## EXCERPTED PASSAGE:
▼

This refactor introduces a few key changes to the current CI/CD workflow. Namely, they are focused on addressing the current inefficiencies around double-builds (ci-docker and publish workflows both build, and currently do not share any cache), as well as requiring two runners for simple OCI manifest work. Broadly speaking, this refactor streamlines workflows into two sequential steps: build (ci-docker) and distribute (publish).

Key Changes

  • Split workflows into build (ci-docker) and distribute (publish) steps
  • ci-docker.yml: Build artifacts, caches them, push by digest, export artifacts (digests + ref metadata)
  • publish.yml: Download artifacts from ci-docker, create multi-arch manifests from digests, use type=raw tags to properly set image tags
  • Configuration of all usernames, passwords, and image names via environment variables and secrets, enabling isolated runs across forks without cluttering upstream action runs. Defaults to upstream values.

▲

## TASK INSTRUCTIONS:
1. List everything that the CI/CD refactor description says, in the entry beginning "ci-docker.yml:", that this file does.
2. Use the CI/CD refactor description to answer these three questions briefly.
(a) How many runners are currently required for simple OCI manifest work?
(b) Which type of tags does publish.yml use to properly set image tags?
(c) To which values does the configuration of usernames, passwords, and image names default?

## SOURCE MATERIAL:
▼

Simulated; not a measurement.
{"material": "amorphous Sn₀.₅Ti₀.₅O₁.₄₅N₀.₃₆ on GaN", "family": "amorphous insulators on GaN and silicon carbide", "design": {"channel": "GaN", "host": "Ti", "guest": "Sn", "share": 0.5, "nitrogen": 0.2}, "what": "one periodic stack of amorphous Sn₀.₅Ti₀.₅O₁.₄₅N₀.₃₆ and GaN(0001), with two interfaces", "formula": "Ga120Sn20Ti20H18N136O65", "method": "Quenched from the melt with the learned potential PET-MAD, and partly relaxed in r²SCAN with the channel's inner planes held. The barriers use this stack's line-up, HSE06 edges for the channel, and dielectric-dependent PBE0 edges for the vibrating glass. The channel is two mirrored halves, whose backs are capped with hydrogen and face each other across a gap.", "check_against_measurements": {"summary": "Barriers for holes were compared with 18 photoemission values from three groups, mostly of simple oxides on GaN. A change of insulator within one group's values was 0.63 eV off, against 1.03 eV for predicting no change, but among the metal oxides alone it was hardly better than predicting no change. Barriers for electrons failed the same check (1.6 eV off, no better than no change), and oxynitrides, the interface's own dipole and the other properties are unchecked.", "properties": {"barrier for holes": {"bar": "missed, with an error in a change of 0.63 eV, where 0.5 was allowed and predicting no change gives 1.03", "least_change_taken_as_resolved": "0.65 eV"}}, "failed": {"barrier for electrons": "an error in a change of 1.63 eV, against a bar of 0.50 and 1.60 for predicting no change"}}, "known_limit": "Against 12 measured cases on GaN and SiC, ten of this method's conduction edges were within about 0.8 eV, as often high as low. MgO's was about 3 eV too low, and that of an oxide of Al and Ti 1.5 eV too high. So a change in the barrier for electrons between insulators was no better than predicting none.", "caveats": ["By our own rule, a cell is partly crystallised if its cations' strongest Bragg peak is over half a perfect crystal's. Glassy ones have 0.15 to 0.4 of it, and some lie between.", "The hybrid's gaps of these glasses can miss those of real films by about 2 eV either way. Silica's is 9.9 eV against a measured 8.9 (Afanas'ev and Stesmans, 2000), and MgO's barriers on GaN are 2.3 eV for holes and 0.1 for electrons, against a measured 1.2 and 2.8 (Supardan and colleagues, 2019)."], "against_photoemission": "This very pair wasn't compared. In the check's TiO₂ on GaN, the insulator's conduction edge over the channel's valence edge is 0.53 eV above one group's measured value, and the barrier for holes is 0.34 eV above one group's measured value. Nitrogen moves the valence edge, and this design may miss by another amount.", "quench_ps": 13.8, "partly_crystallised": false, "strongest_bragg_peak_of_the_cations": 0.325, "barriers_ev": {"electrons": 0.435, "holes": -0.331}, "r2scan_gap_at_one_k_point_ev": 0.513, "largest_force_left_ev_angstrom": 0.495, "structure_from_learned_potential": {"lattice_angstrom": [[9.567, 5.524, 0.0], [-9.567, 5.524, 0.0], [0.0, 0.0, 46.491]], "sites_fractional": [["Ga", 0.9997, 0.5032, 0.604], ["Ga", 0.1634, 0.8301, 0.6048], ["Ga", 0.0037, 0.0046, 0.6049], ["Ga", 0.1694, 0.3384, 0.5998], ["Ga", 0.3333, 0.6677, 0.6027], ["Ga", 0.3361, 0.1693, 0.6039], ["Ga", 0.4995, 0.5012, 0.6035], ["Ga", 0.6669, 0.8352, 0.6042], ["Ga", 0.5004, 0.0003, 0.603], ["Ga", 0.6665, 0.3312, 0.6036], ["Ga", 0.8312, 0.6639, 0.6024], ["Ga", 0.8392, 0.1699, 0.6013], ["N", 0.1662, 0.6668, 0.5896], ["N", 0.3311, 0.9984, 0.5907], ["N", 0.1695, 0.1685, 0.5897], ["N", 0.3369, 0.5039, 0.5887], ["N", 0.5016, 0.8345, 0.5899], ["N", 0.5025, 0.3365, 0.59], ["N", 0.666, 0.669, 0.5902], ["N", 0.835, 0.9994, 0.5904], ["N", 0.6685, 0.1648, 0.5893], 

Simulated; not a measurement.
{"material": "amorphous SiO₂/largely crystalline HfO₂ with an oxide layer of 50% B and 50% Ca, at 10.9×10¹⁴ cations/cm²", "family": "thinner and thicker dipole layers between amorphous silica and largely crystalline hafnia", "design": {"dopant": "B", "codopant": "Ca", "share": 50, "cations": 12}, "added_cations_1e14_per_cm2": {"B": 5.44, "Ca": 5.44}, "method": "Learned potentials made this structure. NEP89 quenched the two films, and PET-MAD relaxed them, and then, with every mass set to 25 u, melted the middle of the stack at 5000 K, held it at 3200 K for 4.5 ps, cooled it to 1400 K in 9 ps and then to 100 K, and relaxed it. r²SCAN at 500 eV (PAW, Γ point, dipole correction) then relaxed it for up to 12 steps, towards 0.12 eV/Å. Atoms tagged 0 stayed where the potentials put them, and those tagged 2 moved as one body. The undoped stacks' and crystalline oxides' values were calculated beforehand in the DFT code, with the same PAW files. A threshold shift is the vacuum step of a blank, which is the same stack with a layer of HfO₂, less this stack's. The blank's layer has as many cations as this one. What HSE06 adds to the blank is taken from a blank with eight. No cell was tested for whether bonds still join the silica to the hafnia.", "check_against_measurements": "At this dose the method failed its check. With La, Al and Y, mean shifts from the blank were 0.37 V off, where predicting no shift gives 0.29, though the three came out in the measured order. From the stack with no layer, which wasn't the check's zero, they were 0.20 V off. The measured values were interpolated or scaled from other doses, and the other elements and quantities are unchecked at this one. No measured shift was compared for B. No measured shift was compared for Ca.", "limits": "There is no silicon channel, gate metal or fixed charge, and the layer was put at the interface by hand. The potentials have no explicit long-range electrostatics. PET-MAD's energies favour large dipoles more than r²SCAN's do, so it probably exaggerates differences between layers. The slab's free faces can set its gap. The melt's height is fixed by an assumed volume for each oxide, which the added thickness mostly repeats.", "note": "This is one small glass. Its step scatters from glass to glass by 0.6 to 1.2 V, depending on the layer, so only the mean of many is a prediction. A state's shares are as the DFT code divides it among the atoms, and another division would give other shares.", "zero_of_the_shifts": "The blank only adds HfO₂ to HfO₂, which should shift nothing, yet its vacuum step lies 0.41 ± 0.05 V from that of the stack with no layer, for an unknown cause. So the zero of these shifts is unsure by about that much, and those from the blank were mostly more negative than the measured ones.", "threshold_shift_of_all_cells_V": {"mean": -0.853, "standard_error": 0.074, "cells": 128, "mean_from_the_stack_with_no_layer": -0.443}, "r2SCAN": {"vacuum_step_hafnia_less_silica_eV": -0.717, "slab_gap_eV": 4.18, "highest_filled_state_shares": {"Si": 0.0, "O": 0.95, "Hf": 0.04, "Ca": 0.01, "B": 0.0}, "lowest_empty_state_shares": {"Si": 0.0, "O": 0.38, "Hf": 0.61, "Ca": 0.0, "B": 0.0}, "threshold_shift_V": -0.946, "largest_force_left_eV_per_angstrom": 0.145, "dopants": {"B": {"effective_coordination_number": 2.89, "oxygen_bond_angstrom": 1.367, "share_of_its_oxygens_on_Si": 0.33, "share_of_its_oxygens_on_Hf": 0.4}, "Ca": {"effective_coordination_number": 4.78, "oxygen_bond_angstrom": 2.358, "share_of_its_oxygens_on_Si": 0.33, "share_of_its_oxygens_on_Hf": 0.59}}, "Si_O_Si_bridges": 43, "oxygens_on_one_Si": 10, "O_O_bonds": 0}, "structure_from_the_learned_potentials": {"cell_angstrom": [10.5, 10.5, 30.0], "elements": "Si O O Si O O O O O O O O O O Si O O O O Si O Si O Si O O O Si O O Si O Si Si O O O O O Si O O Si Si Si Si Si O O O O O O Si Si O O O Si Si Si Si O O O O O O Si Si O O O O O Hf O O Hf Hf O O O Hf Hf O Hf O Hf O O Hf O O O O O O O O O O Hf Hf O Hf O Hf Hf Hf O O Hf O O O O O O O O Hf O O O O O O Hf O O Hf O Hf Hf O Hf O Hf Hf Hf O O O O Ca O Ca O Ca O O O O B O O O B B O Ca Ca O B Ca B B O O O", "tags": "011000001100101101111111010100100110011011101011111001101100001100000110122221121212221222111222221221211121111121112211121121211222111122212122111111111111111111111111111", "positions_angstrom": [[5.218, 5.362, 8.204], [3.006, 8.618, 11.49], [9.562, 6.697, 10.216], [4.324, 3.213, 6.315], [1.137, 1.319, 6.131], [6.629, 0.207, 6.334], [0.399, 10.289, 8.285], [4.559, 6.758, 7.645], [3.102, 3.887, 10.206], [7.254, 6.748, 11.527], [2.836, 3.386, 5.674], [2.194, 7.564, 6.861], [0.763, 8.542, 10.349], [7.838, 1.337, 8.451], [1.7, 3.501, 9.521], [7.764, 5.799, 15.149], [4.456, 1.588, 6.444], [8.848, 9.427, 9.503], [9.756, 7.061, 16.358], [0.21, 1.474, 11.481], [5.318, 5.18, 9.803], [4.045, 9.058, 10.338], [4.28, 0.133, 10.783], [5.729, 3.432, 13.418], [0.028, 6.51, 5.713], [1.269, 0.224, 11.627], [10.154, 7.907, 7.866], [1.5, 9.152, 11.633], [5.563, 3.87, 5.439], [4.366, 4.037, 7.738], [5.453, 0.882, 9.937], [4.326, 9.26, 6.493], [7.028, 4.199, 6.141], [9.783, 5.305, 9.342], [9.192, 5.643, 12.81], [3.38, 8.829, 8.857], [7.637, 2.713, 6.349], [5.408, 8.258, 10.641], [6.86, 0.389, 10.563], [1.472, 2.885, 6.41], [4.909, 3.997, 12.126], [4.987, 6.899, 12.949], [6.018, 7.647, 12.045], [0.607, 7.782, 6.543], [4.669, 3.861, 10.536], [0.201, 0.11, 6.664], [8.597, 5.926, 11.321], [7.24, 4.009, 13.376], [10.281, 1.916, 12.928], [5.91, 1.859, 13.482], [6.555, 8.99, 12.973], [1.792, 2.91, 8.001], [9.182, 0.542, 6.353], [8.495, 4.812, 14.047], [8.269, 0.421, 9.757], [9.522, 5.233, 7.762], [8.672, 4.559, 10.348], [1.012, 2.488, 10.531], [10.381, 8.952, 9.098], [7.81, 1.194, 6.849], [5.103, 0.162, 6.886], [3.623, 8.076, 7.432], [0.82, 4.856, 9.514], [9.353, 1.14, 10.671], [5.194, 0.178, 8.493], [0.514, 9.245, 5.829], [6.644, 5.122, 7.436], [0.252, 3.848, 5.937], [9.777, 5.136, 6.175], [8.206, 7.245, 15.69], [5.322, 2.478, 9.996], [8.309, 4.967, 5.453], [1.345, 6.051, 15.735], [5.312, 8.525, 22.736], [5.313, 5.806, 22.552], [1.815, 7.06, 24.133], [1.814, 5.807, 22.552], [4.783, 9.392, 16.005], [8.782, 3.487, 19.843], [5.31, 1.805, 24.125], [5.431, 6.057, 19.264], [3.56, 0.512, 24.49], [3.048, 6.961, 20.166], [7.061, 9.643, 23.022], [0.062, 4.398, 23.039], [1.809, 3.28, 22.743], [3.131, 2.652, 17.896], [7.058, 2.952, 24.559], [8.809, 1.805, 24.127], [8.812, 3.283, 22.746], [6.696, 2.444, 20.07], [5.53, 0.788, 19.834], [8.855, 8.272, 19.564], [7.061, 8.207, 24.555], [1.805, 0.557, 22.538], [8.816, 5.811, 22.558], [8.808, 0.558, 22.538], [1.814, 8.527, 22.735], [1.96, 3.635, 19.174], [0.06, 2.952, 24.561], [5.31, 0.554, 22.537], [3.753, 1.662, 19.668], [3.562, 4.395, 23.032], [1.785, 8.549, 20.345], [0.001, 4.224, 20.901], [5.386, 4.183, 20.048], [3.563, 8.209, 24.554], [1.797, 5.267, 20.245], [5.044, 7.753, 20.315], [9.898, 1.391, 17.619], [8.95, 5.62, 19.057], [3.597, 4.43, 20.962], [5.313, 7.059, 24.134], [9.853, 1.21, 15.726], [3.983, 7.114, 15.856], [3.612, 9.404, 20.848], [7.058, 0.51, 24.494], [3.565, 5.764, 24.506], [3.048, 8.899, 14.491], [7.004, 10.158, 20.878], [9.684, 1.612, 19.957], [3.563, 9.643, 23.018], [7.311, 4.719, 20.867], [2.674, 3.698, 14.068], [7.063, 5.764, 24.512], [3.458, 2.237, 15.811], [8.813, 8.53, 22.744], [0.202, 9.76, 20.947], [8.839, 10.255, 20.186], [5.312, 3.279, 22.74], [0.07, 5.764, 24.515], [1.808, 1.805, 24.126], [9.038, 3.132, 17.955], [8.431, 6.598, 20.734], [6.488, 9.721, 17.203], [0.394, 6.918, 20.439], [0.064, 9.645, 23.02], [0.057, 0.51, 24.495], [8.815, 7.062, 24.14], [10.188, 7.235, 18.487], [7.062, 4.397, 23.037], [1.38, 1.483, 17.916], [3.56, 2.953, 24.555], [0.067, 8.208, 24.554], [5.565, 9.037, 18.878], [5.179, 5.601, 17.044], [9.443, 3.8, 14.761], [8.352, 1.719, 14.18], [8.327, 8.212, 14.392], [1.495, 1.801, 20.506], [4.903, 3.977, 14.766], [5.82, 0.91, 17.886], [6.815, 7.493, 21.119], [1.086, 8.574, 13.094], [1.854, 5.476, 16.954], [1.286, 5.9, 18.124], [1.061, 8.688, 18.531], [0.898, 8.357, 15.354], [3.605, 3.264, 14.931], [7.336, 9.132, 14.122], [7.089, 10.155, 14.987], [0.828, 2.64, 14.743], [3.435, 5.846, 13.974], [2.847, 4.598, 16.834], [1.72, 8.641, 14.296], [4.892, 0.036, 13.972], [3.958, 8.406, 15.577], [0.533, 7.143, 15.762], [8.449, 10.45, 18.148], [4.912, 3.69, 18.222], [7.243, 7.761, 16.832]]}, "structure_after_r2SCAN": {"cell_angstrom": [10.5, 10.5, 30.0], "elements": "Si O O Si O O O O O O O O O O Si O O O O Si O Si O Si O O O Si O O Si O Si Si O O O O O Si O O Si Si Si Si Si O O O O O O Si Si O O O Si Si Si Si O O O O O O Si Si O O O O O Hf O O Hf Hf O O O Hf Hf O Hf O Hf O O Hf O O O O O O O O O O Hf Hf O Hf O Hf Hf Hf O O Hf O O O O O O O O Hf O O O O O O Hf O O Hf O Hf Hf O Hf O Hf Hf Hf O O O O Ca O Ca O Ca O O O O B O O O B B O Ca Ca O B Ca B B O O O", "tags": "011000001100101101111111010100100110011011101011111001101100001100000110122221121212221222111222221221211121111121112211121121211222111122212122111111111111111111111111111", "positions_angstrom": [[5.218, 5.362, 8.204], [2.957, 8.601, 11.515], [9.457, 6.6, 10.288], [4.324, 3.213, 6.315], [1.137, 1.319, 6.131], [6.629, 0.207, 6.334], [0.399, 10.289, 8.285], [4.559, 6.758, 7.645], [3.056, 3.941, 10.159], [7.121, 6.646, 11.569], [2.836, 3.386, 5.674], [2.194, 7.564, 6.861], [0.792, 8.365, 10.244], [7.838, 1.337, 8.451], [1.657, 3.46, 9.529], [7.421, 5.437, 14.995], [4.456, 1.588, 6.444], [8.88, 9.453, 9.562], [9.393, 6.68, 16.218], [0.202, 1.412, 11.466], [5.313, 5.138, 9.802], [3.993, 9.026, 10.353], [4.242, 0.092, 10.767], [5.56, 3.079, 13.321], [0.028, 6.51, 5.713], [1.114, 0.062, 11.512], [10.154, 7.907, 7.866], [1.415, 9.01, 11.571], [5.563, 3.87, 5.439], [4.366, 4.037, 7.738], [5.417, 0.844, 9.95], [4.326, 9.26, 6.493], [7.028, 4.199, 6.141], [9.678, 5.242, 9.36], [8.988, 5.367, 12.78], [3.38, 8.829, 8.857], [7.637, 2.713, 6.349], [5.312, 8.147, 10.594], [6.842, 0.372, 10.563], [1.472, 2.885, 6.41], [4.788, 3.834, 12.093], [4.72, 6.585, 12.744], [5.789, 7.456, 12.009], [0.607, 7.782, 6.543], [4.618, 3.819, 10.488], [0.201, 0.11, 6.664], [8.43, 5.794, 11.309], [7.104, 3.595, 13.267], [10.302, 1.791, 12.93], [5.674, 1.503, 13.298], [6.17, 8.769, 13.01], [1.792, 2.91, 8.001], [9.182, 0.542, 6.353], [8.293, 4.478, 13.971], [8.252, 0.443, 9.768], [9.522, 5.233, 7.762], [8.49, 4.484, 10.257], [1.084, 2.365, 10.525], [10.381, 8.952, 9.098], [7.81, 1.194, 6.849], [5.103, 0.162, 6.886], [3.623, 8.076, 7.432], [0.69, 4.747, 9.595], [9.291, 1.23, 10.68], [5.194, 0.178, 8.493], [0.514, 9.245, 5.829], [6.644, 5.122, 7.436], [0.252, 3.848, 5.937], [9.777, 5.136, 6.175], [7.845, 6.87, 15.59], [5.268, 2.441, 9.947], [8.309, 4.967, 5.453], [0.942, 5.638, 15.566], [4.914, 8.044, 22.562], [4.915, 5.325, 22.378], [1.417, 6.58, 23.959], [1.416, 5.326, 22.378], [4.445, 8.78, 15.992], [8.422, 3.066, 19.649], [4.912, 1.324, 23.951], [5.158, 5.612, 19.117], [3.162, 0.031, 24.316], [2.677, 6.473, 20.007], [6.663, 9.162, 22.848], [-0.336, 3.917, 22.865], [1.411, 2.799, 22.569], [2.682, 2.114, 17.7], [6.66, 2.471, 24.385], [8.41, 1.324, 23.954], [8.413, 2.802, 22.572], [6.067, 1.947, 19.91], [4.991, 0.222, 19.734], [8.463, 7.792, 19.403], [6.663, 7.726, 24.381], [1.407, 0.076, 22.364], [8.418, 5.33, 22.384], [8.41, 0.077, 22.365], [1.416, 8.046, 22.561], [1.546, 3.088, 19.041], [-0.339, 2.471, 24.387], [4.912, 0.073, 22.364], [3.197, 1.066, 19.435], [3.163, 3.914, 22.858], [1.42, 8.064, 20.186], [-0.385, 3.748, 20.72], [4.958, 3.704, 19.836], [3.165, 7.728, 24.38], [1.414, 4.768, 20.035], [4.675, 7.242, 20.208], [9.399, 0.953, 17.358], [8.588, 5.142, 18.883], [3.198, 3.932, 20.78], [4.914, 6.578, 23.96], [9.331, 0.81, 15.482], [3.725, 6.495, 15.652], [3.241, 8.945, 20.687], [6.66, 0.03, 24.32], [3.167, 5.283, 24.332], [2.752, 8.376, 14.449], [6.626, 9.704, 20.707], [9.278, 1.158, 19.726], [3.164, 9.162, 22.844], [6.933, 4.208, 20.675], [2.539, 3.156, 13.868], [6.664, 5.283, 24.338], [3.378, 1.695, 15.59], [8.414, 8.049, 22.57], [-0.184, 9.286, 20.766], [8.45, 9.791, 20.018], [4.914, 2.798, 22.566], [-0.328, 5.283, 24.341], [1.41, 1.324, 23.952], [8.521, 2.676, 17.756], [8.024, 6.119, 20.564], [6.14, 9.259, 17.159], [0.03, 6.444, 20.264], [-0.335, 9.164, 22.846], [-0.341, 0.029, 24.321], [8.416, 6.581, 23.966], [9.824, 6.781, 18.341], [6.663, 3.916, 22.863], [0.904, 1.12, 17.366], [3.161, 2.472, 24.381], [-0.332, 7.727, 24.38], [5.188, 8.551, 18.82], [5.187, 5.236, 16.858], [9.259, 3.532, 14.736], [8.194, 1.435, 13.784], [7.931, 7.934, 14.384], [1.064, 1.352, 20.42], [4.723, 3.576, 14.681], [5.337, 0.402, 17.786], [6.45, 7.031, 21.033], [0.871, 8.379, 12.95], [1.266, 4.867, 16.728], [0.896, 5.389, 17.946], [0.711, 8.206, 18.368], [0.509, 7.94, 15.149], [3.46, 2.767, 14.742], [6.923, 8.857, 14.16], [6.662, 9.823, 15.077], [0.64, 2.319, 14.926], [3.254, 5.344, 13.691], [1.917, 3.737, 16.507], [1.43, 8.242, 14.182], [4.475, -0.084, 14.304], [3.663, 7.816, 15.464], [0.161, 6.74, 15.592], [8.05, 9.952, 17.968], [4.342, 3.369, 18.004], [6.857, 7.244, 16.769]]}, "run_times": ["melt and quench of 2 cells with the learned potential PET-MAD, 64 runs (171 atoms): 2,069 to 6,524 s each on 4 vCPUs (AMD EPYC, Intel Xeon).", "r²SCAN relaxation, 128 runs (171 atoms): 123 to 849 s each on 16 vCPUs (AMD EPYC, Intel Xeon).", "HSE06 single point, 4 runs (171 atoms): 473 to 707 s each on 16 vCPUs (AMD EPYC)."]}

▲

## EXPECTED RESPONSES:
1.
- Build artifacts
- Cache them
- Push by digest
- Export artifacts (digests + ref metadata)

2.
(a) Two.
(b) type=raw tags.
(c) Upstream values.